Concluding a series of audience talks begun by Pope John Paul II in 2001, Pope Benedict XVI said the psalms and canticles used for morning and evening prayer are a “flowering garden” of praise and contemplation.
At his weekly general audience Feb 15, the pope announced that with a brief meditation on Mary's Magnificat he was concluding the series begun “years ago by my beloved predecessor, the unforgettable Pope John Paul II.”
Because of the large number of visitors present, the pope actually held two audiences: one in St Peter's Basilica and the other in the Vatican audience hall.
The crowd included some 6,000 Italian grade school and high school students.
The pope told the students he was sure they had heard about his first encyclical, Deus Caritas Est (“God Is Love”), in which “I wanted to recall that the source and reason for our true joy is the love of God.”
“I invite each of you to understand and increasingly accept this love, which changes lives and will make you credible witnesses of the Gospel,” he said. “In this way, you will become authentic friends of Jesus and his faithful apostles.”
The pope told the young people that they must help the weak and needy “feel the tenderness of the heart of God” and that by doing so they would make the world more just.
Entering the Vatican audience hall, where another 9,000 people awaited him, he stopped to sit and pose for a photograph amid a group of 97 Catholic bishops attending a conference sponsored by the Focolare movement.
Over the course of the five years of the audience series, the psalm or canticle chosen for the papal meditation each week was sung at the beginning of the audience by a soloist and one or two other singers.
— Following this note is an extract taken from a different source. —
{"formula": "ZnSiS3", "sg": "#161", "case": "-1% axial strain in the [0001] direction", "xc": "PET-OMat-S (machine-learned potential)", "mean atomic volume [Å^3/atom]": 17}
{"formula": "AlGa2ScO6", "sg": "#146", "case": "+3% isotropic strain within the (0001) plane", "xc": "PBE", "remark": "doubtful", "strain energy [meV atom⁻¹]": 22.43}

But for the series finale, members of the Sistine Chapel choir sang the Magnificat .
Mary's hymn of praise to God for the great things he had done for her, the pope said, illustrates the “spirituality of the biblical anawim , those faithful who saw themselves as poor not only in their detachment from any idolatry of riches and power, but also in their profound humility of heart, free of any temptation toward pride, open to the flow of divine saving grace.”
Setting aside his prepared text, Pope Benedict said he is “touched and surprised” every time he reads St Ambrose's commentary on the Magnificat , especially the Italian saint's observation that “if, according to the flesh, there is only one mother of Christ, according to faith all souls generate Christ.”
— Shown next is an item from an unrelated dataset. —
Computed values

With a learned potential, on a structure that it relaxed and DFT didn't, we obtain for MnNb3N3 in Pm-3m (partner: MgO(001)) a work of adhesion to MgO(001) by a learned potential, on a structure that it relaxed and DFT didn't of 2.03 J/m² and a wetting ratio with MgO(001) by a learned potential, on a structure that it relaxed and DFT didn't of 0.56.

“Interpreting the words of the Madonna,” the pope said, St Ambrose “invites us to make sure that in our souls and in our lives the Lord finds a dwelling place, and not just a dwelling place to carry him in our hearts, but to carry him into the world, generating Christ in our time.
“Let us pray to the Lord that he helps us magnify him with the spirit of Christ and to carry him once again into the world,” the pope said.